- _YOUR GOAL_: Up to and including the line that contains "of 33.1 Å^3/atom.", repeat each line of the data exactly, starting from the first.

***** SOURCE DATA

DFT results

According to LDA, RbGaH<sub>4</sub> in F-43m ((111) plane strained biaxially by -0.5%) has a calculated minimum vertical band gap of 4.646 eV.
According to r2SCAN, Pb7Se6Te in R3m (remark: without LO-TO splitting) has a maximum zone-center phonon frequency (no LO-TO splitting) of 174 cm-1.
According to HSE06, 2H-MoTe<sub>2</sub> (+1.5% [1-100] uniaxial strain) has a calculated minimum vertical band gap of 1.342 eV. When unstrained MoTe2 (P63/mmc) is measured, the smallest direct gap is 1.03 eV (room-temperature photoluminescence).
At the PBEsol level, FrCsAgAlCl<sub>6</sub> in F-43m shows a bulk modulus K of 33 GPa.
According to PBEsol, CaCd<sub>2</sub>Zn<sub>2</sub>Te<sub>5</sub> in Imm2 has an atomic volume of 33.1 Å^3/atom.
At the PET-OMat-S (machine-learned potential) level, Co<sub>2</sub>PtNiAl<sub>2</sub> in P4mm shows a Voigt–Reuss–Hill shear modulus of 80.86 GPa, a VRH Young's modulus of 210.5 GPa, a C<sub>11</sub> of 246.9 GPa, a C<sub>12</sub> of 130.1 GPa, a C<sub>13</sub> of 155.9 GPa and a C<sub>33</sub> of 215.6 GPa.
At the r2SCAN level, SnGe2Si5 in Pmm2 shows an a of 3.977 Å, a b-axis lattice constant of 3.981 Å, a c-axis length of 11.31 Å, a density of 3.750 g/cc and a mean distance to the closest neighbouring atom of 2.420 Å.
At the r2SCAN level, BaCu<sub>2</sub>S<sub>2</sub> in I4<sub>1</sub>/amd shows an a of 6.396 Å, a c-axis length of 12.22 Å, a density of 4.365 g/cc and a mean distance to the closest neighbouring atom of 2.344 Å.
According to optB86b-vdW, ScZrZn<sub>2</sub> in P4/mmm has an E<sub>f</sub> of -0.34 eV/atom.
At the r2SCAN level, SrCd<sub>2</sub>Al<sub>3</sub> in P6/mmm shows an out-of-plane (c-axis) ρλ product of 11.61 10⁻¹⁶ Ω m².
According to WC, Ba<sub>2</sub>LaAsO<sub>6</sub> in Fm-3m has a calculated band-gap energy of 3.85 eV.
At the BLYP level, CoNiCu<sub>4</sub> in P4/mmm (remark: doubtful: it includes the strain energy of another functional's geometry) shows an E<sub>f</sub> of 0.12 eV/atom.
At the HSE06+D3(BJ) level, VBr<sub>2</sub> in P-3m1 shows a calculated band-gap energy of 3.82 eV.
At the HSE06 level, Au<sub>2</sub>Cu<sub>2</sub>TiS<sub>4</sub> in I-42m shows a calculated minimum vertical band gap of 2.212 eV.
According to HISS, RaPbSe2 in R-3m has a calculated minimum vertical band gap of 2.430 eV.
At the PET-OMat-S (machine-learned potential) level, ScAuO<sub>2</sub> in P6<sub>3</sub>/mmc ((0001) plane strained biaxially by -0.5%) shows an atomic volume of 14.1 Å^3/atom.
According to r2SCAN, Si<sub>2</sub>CGe in P3m1 ((0001) plane strained biaxially by +1.6%) has an atomic volume of 15.6 Å^3/atom.
According to HSE06, In2Al3As3P2 in Imm2 (at 6 GPa) has a calculated minimum vertical band gap of 1.872 eV.
According to B3LYP, alpha-rhombohedral B has a calculated band-gap energy of 2.78 eV. In the lab, B (phase not stated) shows a band gap of 1.53 eV (298 K).
According to HSE06+D3(BJ), orthorhombic WVS4 in Amm2 (remark: doubtful) has an E<sub>f</sub> of -1.08 eV/atom.
At the MACE-MPA-0+D3(BJ) (machine-learned potential) level, InGa<sub>3</sub>P<sub>3</sub>As in Amm2 (+1% [001] uniaxial strain, lateral dimensions fixed) shows a lowest optical phonon frequency at Γ (imaginary shown as negative) of 63.12 cm-1.
According to LDA, monoclinic Sr6SeSTe4 in C2/m (remark: doubtful: it includes the strain energy of another functional's geometry) has an E<sub>f</sub> of -1.87 eV/atom.
At the r2SCAN level, TiTa<sub>2</sub>AlC<sub>2</sub> in P6<sub>3</sub>/mmc shows a density of 9.876 g/cc, a mean distance to the closest neighbouring atom of 2.273 Å, an a of 3.082 Å, a c-axis length of 18.84 Å and a mean distance d<sub>avg</sub> of the 3 nearest atoms from the Ta site of 2.149 Å.
According to r2SCAN, CaO<sub>2</sub> in Immm (2.5 GPa) has an atomic volume of 12.5 Å^3/atom.
According to r2SCAN, InAl<sub>2</sub>B<sub>2</sub>N<sub>5</sub> in Imm2 (+3% [001] uniaxial strain) has an atomic volume of 9.3 Å^3/atom.
According to LAK, Y<sub>4</sub>PNS<sub>2</sub> in P2/m has an E<sub>f</sub> of -2.00 eV/atom.
According to LDA, CsRbK2S2 in P4mm has a calculated band-gap energy of 2.22 eV.
At the HSE12s level, CuSn<sub>2</sub>GaO<sub>4</sub> in C2/m shows an electron band mass of 0.64 mₑ.
At the optB86b-vdW level, Ag2NiSnS4 in Fmm2 (remark: doubtful: it includes the strain energy of another functional's geometry) shows an E<sub>f</sub> of -0.28 eV/atom.
At the r2SCAN level, ScMnAsO in P4/nmm ((001) plane strained biaxially by +0.5%) shows a lattice strain perpendicular to the (001) planes of -0.459 %.
According to PET-OMat-S (machine-learned potential), Y<sub>2</sub>Ni<sub>4</sub>SnSi<sub>3</sub> in Amm2 (remark: without LO-TO splitting) has a maximum zone-center phonon frequency (no LO-TO splitting) of 412 cm-1.
According to B3PW91, bromellite (BeO) (-2.25% [0001] uniaxial strain) has a calculated minimum vertical band gap of 9.913 eV. Experiment gives unstrained BeO (wurtzite, P63mc) a band gap of 10.6 eV.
r2SCAN meta-GGA run on RbCaCl₃ [Pnma] finished: magnetic moment per atom = 0.00 μ_B/atom
HSE06 hybrid DFT run on stannite Cu₂MnSnSe₄ [I4̄2m] finished: calculated minimum direct energy gap = 0.98 eV, density = 5.27 g/cm3; vs lab value: density = 5.42 g/cm³ (tetragonal, experimental density); Cu2MnSnSe4 (kesterite, I-4): band gap = 0.88 eV (direct)
r²SCAN+rVV10 run on Zr₅S₉F₂ [Cm] finished: formation energy = -2.10 eV/atom
r2SCAN meta-GGA run on Os₂HfAl [Fm3̄m] finished: volume = 15.4 Å^3/atom
r2SCAN meta-GGA run on La₂PdSi₃ [Fmmm] finished: formation energy = -0.98 eV/atom
the Hubbard-I limit (on PBEsol, with multiplets scaled to measurement) run on NaCl-type ErBi finished: valence of the f ion in the Hubbard-I limit = 3, energy to transfer an electron from the valence band to the f shell (Hubbard-I) = 2.7 eV
r2SCAN meta-GGA run on CsAuHg [P2₁3] finished: density = 7.85 g/cm3, cohesive energy of the solid = 1.82 eV/atom, total DOS at the Fermi energy = 0.452 per eV per atom
r²SCAN+rVV10 run on Ge2SiO6 [Pmc21] finished: shear modulus of elasticity = 46.8 GPa, Young's modulus = 118 GPa
r2SCAN meta-GGA run on Ni(OH)2 [Pmn21] finished: volume = 7.4 Å^3/atom; vs lab value: Ni(OH)2 (P-3m1): volume = 7.80 Å³/atom (293 K, diffraction)
DD-RSH-CAM with spin-orbit coupling run on defect chalcopyrite ZnGa₂S₄ finished: offset of the lowest direct gap above the band gap calculated with DD-RSH-CAM = 0.00 eV
r2SCAN meta-GGA run on double perovskite Ca₂FeMoO₆ finished: magnetic moment per atom = 0.40 μ_B/atom; vs lab value: saturation moment per atom = 0.36 μB (B-site ordered monoclinic double perovskite, ceramic, 5 K, SQUID magnetometry)
r2SCAN meta-GGA run on WNiIr [Imm2], (101) facet, without spin polarization finished: surface formation energy = 3.17 J m⁻²
DFT (PBE) run on CoNi₂P [I4̄] finished: formation energy = -0.42 eV/atom
HSE06 hybrid DFT run on LiRaSeF [P4/nmm] finished: calculated bandgap = 4.21 eV
r2SCAN meta-GGA run on FeSc₂O₄(OH) [R3m] finished: largest atomic magnetic moment = 3.64 μ_B, μ_0M_s = 0.00 T, energy advantage of parallel spin alignment over the best alternative arrangement = -299 meV per magnetic atom
r2SCAN meta-GGA run on VW₄SiB₂ [I4/mcm] finished: formation energy = -0.46 eV/atom
PBE0 run on HfO₂ [Pca2₁] finished: magnetic moment per atom = 0.00 μ_B/atom
optB86b-vdW run on In2ZrI6 [I4/m] finished: calculated bandgap = 1.65 eV
r2SCAN meta-GGA run on LiLuSn [P63mc] finished: density = 7.63 g/cm3, formation energy with respect to competing phases = -64 meV atom⁻¹, cohesive energy of the solid = 3.72 eV/atom, total DOS at the Fermi energy = 0.19 per eV per atom
HSE06 hybrid DFT run on rhombohedral CsPbF₃ finished: calculated minimum direct energy gap = 4.78 eV
r²SCAN+U run on BaTm₂NiO₅ [Immm] finished: formation energy = -3.20 eV/atom
r2SCAN meta-GGA run on CoPd₃Pt₂ [P6̄2m] finished: magnetic moment per atom = 0.70 μ_B/atom
r²SCAN+U run on YMn₂O₄ [P2/m] finished: formation energy = -2.71 eV/atom
r2SCAN meta-GGA run on NaFe(SeO₄)₂ [C2/m] finished: calculated bandgap = 1.77 eV
r²SCAN+U+rVV10 run on K3Cr4F12 [P2/c] finished: volume = 14.2 Å^3/atom
DFT (PBEsol) run on Cs₂NaEuBr₆ [Fm3̄m] finished: PBEsol band gap excluding f states (at the Hubbard-I valence) = 4.1 eV
r2SCAN meta-GGA run on Hf6Rh4Au3Sn7 [R3] finished: density = 10.84 g/cm3, cohesive energy of the solid = 5.26 eV/atom, total DOS at the Fermi energy = 0.51 per eV per atom
r²SCAN+rVV10 run on Ra₂SnCl₆ [P31m] finished: formation energy = -2.38 eV/atom
r²SCAN+rVV10 run on CsNiCl₃ [P6₃/mmc] finished: density = 3.85 g/cm3, formation energy with respect to competing phases = -57 meV atom⁻¹, cohesive energy of the solid = 3.61 eV/atom
r2SCAN meta-GGA run on HfCr₆Be₆ [Immm] finished: density = 6.00 g/cm3, formation energy with respect to competing phases = 174 meV atom⁻¹, cohesive energy of the solid = 3.86 eV/atom, total DOS at the Fermi energy = 0.50 per eV per atom
r2SCAN meta-GGA run on CsLiGe₂ [Fd3̄m] finished: density = 3.78 g/cm3, formation energy with respect to competing phases = 8 meV atom⁻¹, cohesive energy of the solid = 2.82 eV/atom
G0W0 from HSE06 run on CrMoO₄ [Cmmm], start: HSE06 finished: QP energy gap Eg from HSE06-based G0W0 = 1.14 eV, smallest same-spin direct gap from G0W0 on top of HSE06 = 1.35 eV, spin splitting of the conduction band edge (HSE06+G0W0) = 0.84 eV, VBM exchange splitting ΔEex (G₀W₀/HSE06) = 1.58 eV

**********

- _WRITTEN RESPONSE_:
DFT results

According to LDA, RbGaH<sub>4</sub> in F-43m ((111) plane strained biaxially by -0.5%) has a calculated minimum vertical band gap of 4.646 eV.
According to r2SCAN, Pb7Se6Te in R3m (remark: without LO-TO splitting) has a maximum zone-center phonon frequency (no LO-TO splitting) of 174 cm-1.
According to HSE06, 2H-MoTe<sub>2</sub> (+1.5% [1-100] uniaxial strain) has a calculated minimum vertical band gap of 1.342 eV. When unstrained MoTe2 (P63/mmc) is measured, the smallest direct gap is 1.03 eV (room-temperature photoluminescence).
At the PBEsol level, FrCsAgAlCl<sub>6</sub> in F-43m shows a bulk modulus K of 33 GPa.
According to PBEsol, CaCd<sub>2</sub>Zn<sub>2</sub>Te<sub>5</sub> in Imm2 has an atomic volume of 33.1 Å^3/atom.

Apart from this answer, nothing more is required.